Thursday, May 23, 2013

A Year With No Progress



     Another year, another Mother’s Day, came and went with little impression that I was serious about writing.  My intention was to take a few weeks and gather some steam then dive back in boldly.  Sadly that was not the case.  I looked back at the Forcing The Issue, Doin' Sh*t With Pat, and Kronicles of KD from time to time with feelings of amusement, longing and a dash of shame.
This is a Sunflower that I failed to cultivate
properly in the
Three Sisters tradition.



     Over the last year I bounced between various interests and completely ignored writing.  I strayed from a life of simplicity or focusing on one pursuit, by taking on several passions, while truly devoting to none of them.  I watched far too many movies/TV shows (I even failed to Log all of the movies I watched in 2012).  I did not read any significant literature and spent too much time at the gym (with very little changed in my overall physical fitness).  The constant shift in interest left me feeling like I was plugging the leaks in a dam and praying that it would not burst.  All of the activities fought for my time and led to inattention, then apathy and finally... abandon. 

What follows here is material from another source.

DFT results

We ran PBEsol on SnGeSSe (space group Pm) (-2% biaxial strain in the (001) plane) and found that its effective mass of electrons is 0.21 m_e. When PtGeO2 (space group P4mm) is calculated with rev-vdW-DF2, the wavenumber of the lowest-lying optical phonon at the Brillouin zone centre (negative if imaginary) is -67.80 cm-1. We ran PBE on TaMo (space group Cmmm) (ε_biax = +1.6% in the (001) plane) and found that its mean atomic volume is 17.2 Å³/atom. When HfTi3O8 (space group C2/m) (+0.8% uniaxial strain along [001]) is calculated with GFN1-xTB (tight binding), the mean atomic volume is 9.7 Å³/atom. We ran PBE on ZrSi2-type hafnium disilicide and found that its electronic density of states near the Fermi level (within about 0.2 eV) is 0.250 states/eV per atom, its directionally averaged bare plasma frequency is 3.885 eV and its ⟨ρλ⟩ (orientational average) is 21.60 10⁻¹⁶ Ω m². Measurements on HfSi2 (Cmcm) find a plasma energy of 1.5 eV (Drude parameters from optical data collated by Nava et al.). We ran PBEsol on In4PAs2Sb (space group Cm) (remark: doubtful) and found that its θD^el is 232.9 K. When ordered Ga0.125Al0.875P (space group Pm) (under uniaxial strain of +1% in the [010] direction) is calculated with PET-MAD-S 1.6 (machine-learned potential), the strain energy is 0.862 meV atom⁻¹ and the uniaxial normal stress (compression negative) is 1.300 GPa. When TaSbO5 (space group I4mm) (at a pressure of 5 GPa) is calculated with LAK (remark: doubtful), the orientationally averaged effective hole mass (harmonic average) is 1.476 m_e. We ran PBEsol on Sc2YGaN4 (space group Pmmm) and found that its polycrystalline shear wave velocity is 4.611 km s⁻¹ and its θD^el is 673.6 K. We ran PBEsol on Cu3Ag3Sn2 (space group Pm) and found that its mean atomic volume is 17.3 Å³/atom. When InScO3 (space group P3m1) ((11-20) in-plane biaxial strain of +2.4%, no out-of-plane cell relaxation) is calculated with PBEsol, the calculated direct gap Eg,dir is 1.959 eV. We ran LDA on ScSnSe2I (space group I-4m2) and found that its C13 is 32.03 GPa, its C33 is 80.97 GPa, its C44 is 8.25 GPa, its Poisson's ratio (Voigt–Reuss–Hill average) is 0.372, its polycrystalline P-wave velocity is 3.612 km s⁻¹ and its polycrystalline shear wave velocity is 1.633 km s⁻¹. When BaSr2Ti2SnO9 (space group P3m1) (ε_biax = +1% in the (11-20) plane) is calculated with PBE, the calculated energy band gap is 2.47 eV. We ran PBEsol on AlBN2 (space group R3m) (ε_biax = +2% in the (0001) plane) and found that its effective mass of electrons is 0.42 m_e. When ordered W0.75Mo0.25Se2 (space group Pmm2) (ε_biax = +1.5% in the (010) plane) is calculated with rev-vdW-DF2 (remark: doubtful), the effective mass of electrons is 0.76 m_e. We ran PET-MAD-S 1.6 (machine-learned potential) on tin monophosphide (space group I4mm) (ε_biax = -1% in the (001) plane) (remark: without LO-TO splitting) and found that its top zone-centre optical mode is 278 cm-1. We ran vdW-DF on yttrium niobate (space group P-4m2) (at a pressure of 5 GPa) and found that its orientationally averaged effective hole mass (harmonic average) is 1.368 m_e. We ran WC on c-hafnium oxide and found that its calculated direct gap Eg,dir is 3.763 eV. As measured, HfO2 (phase not stated) has a smallest direct gap of 5.9 eV. We ran PBEsol on RuCo3NiSi10 (space group Imm2) (ε_biax = +3% in the (001) plane) and found that its mean atomic volume is 13.3 Å³/atom. We ran MACE-MPA-0 (machine-learned potential) on samarium monosulfide (space group Fm-3m) (remark: without LO-TO splitting) and found that its top zone-centre optical mode is 223 cm-1. Measurements on it find a highest zone-centre phonon of 185.5 cm⁻¹ (black (divalent) phase, single crystal, 295 K, infrared reflectivity). We ran PBEsol on magnesium germanium nitride (space group R-3m) ((0001) in-plane biaxial strain of +2%, no out-of-plane cell relaxation) and found that its low-frequency dielectric constant is 26.3. When platinum (space group Fm-3m) is calculated with LDA, the mean atomic volume is 14.7 Å³/atom. In experiments on it, the volume is 15.09 Å³/atom (diffraction). When GdEr3S5Se (space group P21/m) is calculated with PBE+U, the mean atomic volume is 23.6 Å³/atom. We ran PBE on InGaPAs (space group Pmm2) (ε_biax = +0.75% in the (001) plane) and found that its mean atomic volume is 25.2 Å³/atom. When silica (space group P3121) (ε_biax = +1.2% in the (0001) plane) is calculated with r²SCAN, the mean atomic volume is 12.9 Å³/atom. Measurements on unstrained SiO2 (P3121) find a volume of 12.56 Å³/atom (diffraction). We ran PBEsol on Ga2Al2GeO8 (space group C2/m) and found that its orientationally averaged effective hole mass (harmonic average) is 2.961 m_e. When Pb3HfZrTiO9 (space group P3m1) (ε_biax = +1% in the (0001) plane) is calculated with PBEsol (remark: doubtful), the effective mass of electrons is 0.49 m_e. We ran PBE+U on SrPb2V6O18 (space group R3m) and found that its net magnetic moment μ is 0.00 Bohr magnetons per atom. When TaSi4C3Ge2 (space group P3m1) is calculated with rev-vdW-DF2, the mass per unit volume is 5.641 g/cm3, the mean nearest-neighbour (NN) spacing is 2.099 angstrom, the cell length a is 3.037 angstrom, the c lattice constant is 17.49 angstrom and the Ta-site bond distance averaged over the first neighbor shell is 2.115 angstrom. When ZrSe2 (space group Fm-3m) is calculated with LDA, the avg. Fermi velocity vF is 3.235 10⁵ m/s. We ran LDA on TiSiC2 (space group P3m1) and found that its mean atomic volume is 11.4 Å³/atom. We ran revPBE+D3(BJ) on trigonal tellurium and found that its mean atomic volume is 31.6 Å³/atom. In the lab, Te (P3221) shows a volume of 33.77 Å³/atom (diffraction).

     The shucking of responsibility was wonderful, but the specter of languishing creative projects haunted my shadow.  I truly enjoyed the time spent with family and friends although my heart longed for the outlet or release of crafting new narratives.  Priorities shifted and it meant ignoring the visceral desire to create characters, settings and storyboards in favor of fun, family and consuming culture.  A void grew within me faster than expected and had a palpable effect on my demeanor.

     I had grand ideas about writing a Children's book for Christmas, a d20game module and taking part in writing discussions; but those goals were far too lofty for this novice.  Over the last year I considered how and where I would like to be, personally and professionally, in the near future.  The path I was following did not lead toward any of the goals I had previously stated.  I was distraught over the lack of focus and progress.

     I am determined to move forward with attainable goals and smaller benchmarks to generate progress toward becoming a more prolific writer.  The ultimate goal is to transition into publishing my writing in a professional context and generating a fulfilling creative experience.  Thanks for reading~


Looking forward: Memorial Day...

1 comment:

  1. Ambitious but attainable ultimate goal, I look forward to seeing you map out how you're going to get there.